Unveiling and unraveling aggregation and dispersion fallacies in group MCDM
This work solves methodological errors in group MCDM for researchers and practitioners, though it is incremental as it builds on existing compositional data analysis.
The paper identifies and addresses three common statistical fallacies in group multi-criteria decision-making (MCDM) when handling priority data, proposing solutions like a compositional aggregation method equivalent to the normalized geometric mean, Bayesian tests for probabilistic ranking, and a tailored clustering algorithm.

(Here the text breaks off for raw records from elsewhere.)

First-principles data

Task: estimate the r2SCAN result for N5 Nb4 Ta1 (space group P-6m2).
Answer: a 2.949 Å and cell length c 14.39 Å

Q: What does optB88-vdW give for a (11-20)-oriented surface of Ag1 Co1 (space group P-6m2) (5.3 Å thick film)?
A: The total magnetic moment per atom is 0.83 μB/atom.

Q: What does LDA give for a (100)-oriented surface of Cd2 Se4 Te1 Zn3 (space group Imm2) (8.5 Å thick film)?
A: The conduction band minimum below the vacuum level is 4.29 eV.

Q: What does PET-OMat-S (machine-learned potential) give for Al1 Ga3 In2 P6 (space group Pm)?
A: The B0 is 70 GPa.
Task: estimate the r2SCAN meta-GGA result for the (112) surface of Mn2YGeC [Cmcm, No. 63] (remark: on (112), next to Mn, at a higher saddle than the lowest, with the bond at 1.56 Å).
Answer: transition-state energy ETS for dissociative adsorption of CH4 (r²SCAN) 1.15 eV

With r2SCAN, Reuss's bound at 300 K, we obtain for tetragonal BaEuF₄ (I4₁/amd) a r2SCAN Reuss-averaged bulk modulus at 300 K of 63.1 GPa.
With r2SCAN, Reuss's bound at 300 K, we obtain for TbB12 (Fm-3m) a r2SCAN Reuss-averaged bulk modulus at 300 K of 216.0 GPa.
With r2SCAN, Reuss's bound at 300 K, we obtain for ZrSnO4 (Cmmm) a r2SCAN Reuss-averaged bulk modulus at 300 K of 199.8 GPa.
Calculations on orthorhombic Ca₃(BO₃)₂ (Pnnm) with r2SCAN, Reuss's bound at 300 K yield a r2SCAN Reuss-averaged bulk modulus at 300 K of 96.3 GPa.
Experiment gives YAsO4 (zircon, I41/amd) a bulk modulus of 142 GPa (powder, 300 K, high-pressure XRD). With r2SCAN, Reuss's bound at 300 K, we obtain for monoclinic YAsO₄ (P2₁/c) a r2SCAN Reuss-averaged bulk modulus at 300 K of 116.6 GPa.
With r2SCAN+rVV10, Reuss's bound at 300 K, we obtain for MgTe (F-43m) a r2SCAN Reuss-averaged bulk modulus at 300 K of 37.8 GPa.
Calculations on Be6Ge2SiO12 (P-1) with r2SCAN, Reuss's bound at 300 K yield a r2SCAN Reuss-averaged bulk modulus at 300 K of 172.9 GPa.
With r2SCAN, Reuss's bound at 300 K, we obtain for orthorhombic NbCu₃ (Cmcm) a r2SCAN Reuss-averaged bulk modulus at 300 K of 165.0 GPa.
With r2SCAN, Reuss's bound at 300 K, we obtain for rhombohedral ZnCo₂O₄ (R3m) a r2SCAN Reuss-averaged bulk modulus at 300 K of 202.3 GPa.
With r2SCAN, Reuss's bound at 300 K, we obtain for FeSi-type RuSi (P213) a r2SCAN Reuss-averaged bulk modulus at 300 K of 215.5 GPa.
Calculations on tetragonal CdMn₄S₅ (I4/m) with r2SCAN, Reuss's bound at 300 K yield a r2SCAN Reuss-averaged bulk modulus at 300 K of 79.3 GPa.
Calculations on tetragonal BaLa₂O₂F₄ (I4/mmm) with r2SCAN, Reuss's bound at 300 K yield a r2SCAN Reuss-averaged bulk modulus at 300 K of 89.2 GPa.
Calculations on rhombohedral YOF with r2SCAN, Reuss's bound at 300 K yield a r2SCAN Reuss-averaged bulk modulus at 300 K of 137.9 GPa.
In experiments on MgAl2O4 (spinel, Fd-3m), the bulk modulus is 202 GPa. Calculations on rhombohedral MgAl₂O₄ (R-3) with r2SCAN, Reuss's bound at 300 K yield a r2SCAN Reuss-averaged bulk modulus at 300 K of 136.4 GPa.
Calculations on Cd4BeS5 (I-4) with r2SCAN, Reuss's bound at 300 K yield a r2SCAN Reuss-averaged bulk modulus at 300 K of 64.5 GPa.
Calculations on cubic Si₇C (P-43m) with r2SCAN, Reuss's bound at 300 K yield a r2SCAN Reuss-averaged bulk modulus at 300 K of 110.2 GPa.
Measurements on Be2SiO4 (phenakite, R-3) find a bulk modulus of 201 GPa (high-pressure diffraction). Calculations on Be2SiO4 (Pmn21) with r2SCAN, Reuss's bound at 300 K yield a r2SCAN Reuss-averaged bulk modulus at 300 K of 132.2 GPa.
With r2SCAN, Reuss's bound at 300 K, we obtain for La2NiIr3 (R-3m) a r2SCAN Reuss-averaged bulk modulus at 300 K of 159.9 GPa.
With r2SCAN, Reuss's bound at 300 K, we obtain for trigonal Li₃Cu₂Zn₄ (P-3m1) a r2SCAN Reuss-averaged bulk modulus at 300 K of 65.6 GPa.
With r2SCAN, Reuss's bound at 300 K, we obtain for L12 Ni3Sn (Pm-3m) a r2SCAN Reuss-averaged bulk modulus at 300 K of 176.7 GPa.
Calculations on rhombohedral Y₃RuO₆ (R-3) with r2SCAN, Reuss's bound at 300 K yield a r2SCAN Reuss-averaged bulk modulus at 300 K of 159.4 GPa.
With r2SCAN, Reuss's bound at 300 K, we obtain for sodalite-type Ca₄Al₆O₁₃ a r2SCAN Reuss-averaged bulk modulus at 300 K of 98.6 GPa.
Calculations on ZrSn2O6 (Cmmm) with r2SCAN, Reuss's bound at 300 K yield a r2SCAN Reuss-averaged bulk modulus at 300 K of 198.7 GPa.
Calculations on rhombohedral AuScO₂ (R-3m) with r2SCAN, Reuss's bound at 300 K yield a r2SCAN Reuss-averaged bulk modulus at 300 K of 137.9 GPa.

Calculated properties

crystal  space group  case  theory  length of the most stretched Ta–N bond at 16.1% shear strain [angstrom]  length of the most stretched Ta–N bond at 17.5% shear strain [angstrom]  length of the most stretched Ta–N bond at 19.2% shear strain [angstrom]  length of the most stretched Ta–N bond at 21% shear strain [angstrom]
tantalum(III) nitride  P-6m2  WC-type, (0001)[1-100] shear under a constant hydrostatic pressure of 4 GPa, other stress components relaxed, stress and strain relative to the hydrostatic state  r2SCAN meta-GGA  2.529  2.579  2.640  2.703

Computed values

At the hybrid DFT (HSE06) level, a (110)-oriented Sr2PdAg surface in P4/mmm, no. 123 (5.3 Å thin film) shows a theoretical bandgap of 0.00 eV.
According to DFT-LDA, Sn2Ge3 in Cm has an average DOS within approximately ±0.4 eV of the Fermi level of 0.066 states/eV per atom.
According to OFR2, a (0001)-oriented Mg6In8Ga surface in R-3, no. 148 (12.2 Å thin film) (remark: doubtful) has an average DOS within approximately ±0.2 eV of the Fermi level of 0.355 states/eV per atom.
According to DFT (PBEsol), Cs2OsO2Cl4 in I4/mmm, no. 139 has an atomic volume of 28.2 Å³/atom.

Ag2HfWO6 (space group #148) | hybrid DFT (HSE06) | average volume per atom 12.3 Å³/atom
Ca2MgNBi (space group #123) | revPBE0 | average volume per atom 21.7 Å³/atom
ScAl3N4 (space group Amm2), -1.6% uniaxial strain along [010] | DFT-PBEsol | average volume per atom 11.3 Å³/atom
CsYHgBr6 (space group P312), at 2 GPa | DFT-PBEsol | average volume per atom 34.3 Å³/atom
molybdenum diphosphide (MoP2) (space group #12), (001) plane strained biaxially by +3% | WC | average volume per atom 15.1 Å³/atom
NaBaScWO6 (space group F-43m) | DFT (r2SCAN) | average volume per atom 13.1 Å³/atom
rhombohedral perovskite lanthanum gallium oxide | hybrid DFT (HSE06) | average volume per atom 11.7 Å³/atom [measured: volume = 11.91 Å³/atom (diffraction)]
TlGaCl2F4 (space group #12) | DFT (r2SCAN) | average volume per atom 16.5 Å³/atom
Sc6Au4AlIn (space group #139) | DFT-PBEsol | average volume per atom 19.4 Å³/atom
IrPtAl2 (space group #47) | DFT-PBEsol | average volume per atom 13.9 Å³/atom
Mo3RuN4 (space group #164) | r2SCAN-L | average volume per atom 10.1 Å³/atom
In3Ga3P4Sb2 (space group #156) | HISS+SOC | average volume per atom 25.3 Å³/atom
SrAgAsO4 (space group #63) | optB88-vdW | average volume per atom 15.7 Å³/atom
Tl3SbS3 (space group Cm) | hybrid DFT (HSE06) | average volume per atom 33.5 Å³/atom
Pb6SSe5 (space group #12), (100) plane strained biaxially by +0.5% | DFT (r2SCAN) | average volume per atom 29.1 Å³/atom
tetragonal perovskite barium lead oxide, (100) plane strained biaxially by +1% | PBE0 | average volume per atom 15.7 Å³/atom [measured: unstrained BaPbO3 (C2/m): volume = 15.47 Å³/atom (diffraction)]
SrCdSn2O6 (space group #146) | DFT (r2SCAN) | average volume per atom 13.8 Å³/atom
ScZr2MgN (space group #123) | SG4 | average volume per atom 17.9 Å³/atom
SiGe (space group #156) | DFT (r2SCAN) | average volume per atom 21.3 Å³/atom
Ca2PbTe3 (space group #71) | optPBE-vdW | average volume per atom 34.0 Å³/atom
YGaH6 (space group #166), (0001) plane strained biaxially by +2% | hybrid DFT (HSE06) | average volume per atom 8.8 Å³/atom
WAlO4 (space group #12), (010) plane strained biaxially by -0.5% | DFT (r2SCAN) | average volume per atom 9.8 Å³/atom [measured: unstrained WAlO4 (C2/m): volume = 9.78 Å³/atom (diffraction)]
tantalum heminitride (Ta2N) (space group #194) | r2SCAN+rVV10 | average volume per atom 13.3 Å³/atom
Co2SbAsS2 (space group #4) | hybrid DFT (HSE06) | average volume per atom 15.3 Å³/atom
MgZn4O5 (space group I-4m2) | MACE-MPA-0 (machine-learned potential) | average volume per atom 12.4 Å³/atom
Mg2CdSc6Ga3 (space group #65) | DFT-PBEsol | average volume per atom 19.9 Å³/atom
Sr3CaPt4Ga2 (space group #5) | r2SCAN+SOC | average volume per atom 23.0 Å³/atom
Sr3CaSn2O8 (space group #6) | MACE-MPA-0 (machine-learned potential) | average volume per atom 14.9 Å³/atom
Ta3Au2 (space group I4/mmm) | EAM (force field) (remark: doubtful: it relaxed to a cell whose proportions differ from the given one's by over 8%) | average volume per atom 18.2 Å³/atom
bismuth oxysulphide (Bi2O2S) (space group #164), (0001) plane strained biaxially by -2% | PET-OMat-S (machine-learned potential) | average volume per atom 18.5 Å³/atom
15R-zinc monosulfide, (0001) plane strained biaxially by +1.5% | PET-MAD-S 1.6 (machine-learned potential) | average volume per atom 20.0 Å³/atom [measured: unstrained ZnS (15-layer polytype, R3m): volume = 19.85 Å³/atom (diffraction)]
AgCuCdSiSe4 (space group #82), +3.6% uniaxial strain parallel to [110] | hybrid DFT (HSE06) | average volume per atom 24.5 Å³/atom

Priorities in multi-criteria decision-making (MCDM) convey the relevance preference of one criterion over another, which is usually reflected by imposing the non-negativity and unit-sum constraints. The processing of such priorities is different than other unconstrained data, but this point is often neglected by researchers, which results in fallacious statistical analysis. This article studies three prevalent fallacies in group MCDM along with solutions based on compositional data analysis to avoid misusing statistical operations. First, we use a compositional approach to aggregate the priorities of a group of DMs and show that the outcome of the compositional analysis is identical to the normalized geometric mean, meaning that the arithmetic mean should be avoided. Furthermore, a new aggregation method is developed, which is a robust surrogate for the geometric mean. We also discuss the errors in computing measures of dispersion, including standard deviation and distance functions. Discussing the fallacies in computing the standard deviation, we provide a probabilistic criteria ranking by developing proper Bayesian tests, where we calculate the extent to which a criterion is more important than another. Finally, we explain the errors in computing the distance between priorities, and a clustering algorithm is specially tailored based on proper distance metrics.